── Page excerpt ──
Hacker News new | past | comments | ask | show | jobs | submit login
Fundamentals of Linear Algebra and Optimization [pdf] (upenn.edu)
339 points by mindcrime on Dec 14, 2017 | hide | past | favorite | 59 comments



My test for linear algebra books is how they first present matrices and matrix multiplication.

If they define a matrix as an NxM table of numbers with a multiplication operation defined as this complicated formula with a couple of nested sigmas, and then much later a lemma is mentioned that says every linear transformation can be represented as a matrix and then the composition of two transforms is the matrix multiplication of their matrix forms, I throw the book away in disgust. I throw most books away in disgust.

This is the second book I've seen that does it right, but unlike the other one [1] this one wraps the very correct presentation of matrices in so much technical language and such a boring cover story that I almost threw it away in disgust anyway.

My greatest wish in STEM education is that we teach linear algebra better. It's such low hanging fruit and could change so much!

[1] which I saw linked in HN a year ago and don't remember the name of, but it was something like "linear algebra taught the correct way" and was apparently well known in the States so ask your friends


I think the book you're talking about is Axler's "Linear Algebra Done Right." I worked through the problems in this book with some friends, and it is a very good presentation.

After doing that book I wanted to see what other books were out there, which ones were the good ones, and sort of classify them. I came up with this list: https://begriffs.com/posts/2016-07-24-best-linear-algebra-bo...

I classify the books as Generalist (like Axler's), Theoretical (starting from e.g. modules rather than vector spaces), Numerical (matrix normal forms and algorithms), Practice (books full of problems), and a few other categories.


> After doing that book I wanted to see what other books were out there, which ones were the good ones, and sort of classify them. I came up with this list: https://begriffs.com/posts/2016-07-24-best-linear-algebra-bo...
───
| Task brief |
Use the forum thread on linear algebra books to answer these:
(a) How many points and how many comments does the submission have?
(b) Which book does one reply say it thinks the first commenter is talking about?
(c) In the classification of books, what does "Numerical" cover?
── Listed records ──
Crystal record: Co6BPb2 (P-62m)

This crystal was built from Co6BGe2 (P-62m) by replacing Ge by Pb.

Structure relaxed by PBEsol in the program GPAW. Also run on that structure: MVS (VASP). Relaxed separately: the machine-learned potential PET-OMat-S.

Computing times, on virtual CPUs of a shared Intel Xeon server
Method | k-points | One run
PBEsol (GPAW) | 6×6×12 | 2.7 min on 8 CPUs
MVS (VASP) | 6×6×12 | not given
PET-OMat-S | n/a | under 1 s on 1 CPU
PBEsol+DMFT (w2dynamics) | 16×8×8 | not given
One run is the wall time to compute the 9-atom cell from scratch, at fixed geometry with those k-points, plus any analysis of its bands, orbitals and charges, which differs between methods. DMFT's k-points and times are for primitive cells, which can have fewer atoms, and one run covers its bands and all the iterations of its loop.

A machine-learned potential finds that this structure, once disturbed, distorts and gains at least 39 meV per atom. MVS is the meta-GGA “made very simple”, a forerunner of SCAN. The density of states is a broadened average over interpolated bands, and can be 20% or more from the value at the Fermi level itself. The spins were started parallel, and another order may lie lower.

The crystal is hexagonal, P-62m (No. 189), with a = 6.697 Å, c = 3.009 Å. Its sites are B 1b (0, 0, 1/2); Co 3f (0, 0.2142, 0), 3g (0, 0.6699, 1/2); Pb 2c (1/3, 2/3, 0).

Property | Method and value
Formation energy (eV/atom) | PBEsol gives 0.281, PET-OMat-S gives 0.307
Spin moment per atom (μB) | PBEsol gives 0.75, MVS gives 0.90
Volume per atom (Å³) | PBEsol gives 12.99, PET-OMat-S gives 13.61
Bulk modulus (GPa) | PET-OMat-S gives 100
Density of states at E_F (states/eV per atom) | PBEsol gives 1.46, MVS gives 1.26

It has no band gap in PBEsol, and the states at the Fermi level are mainly Co d. Dynamical mean-field theory (PBEsol+DMFT in w2dynamics; U = 7.3 eV and J = 0.88 eV on Co d) describes the paramagnet at 600 K. Such results depend on U and J. The paramagnet is a Fermi liquid. It has a mass enhancement of 2.2 and unscreened d moments of up to 0.7 μB.

At 0 K, PET-OMat-S finds no imaginary vibration in a supercell of 18 atoms. In PBEsol it is unstable against its elements.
───
| Output for this exercise |
(a) 339 points and 59 comments
(b) Axler's "Linear Algebra Done Right"
(c) Matrix normal forms and algorithms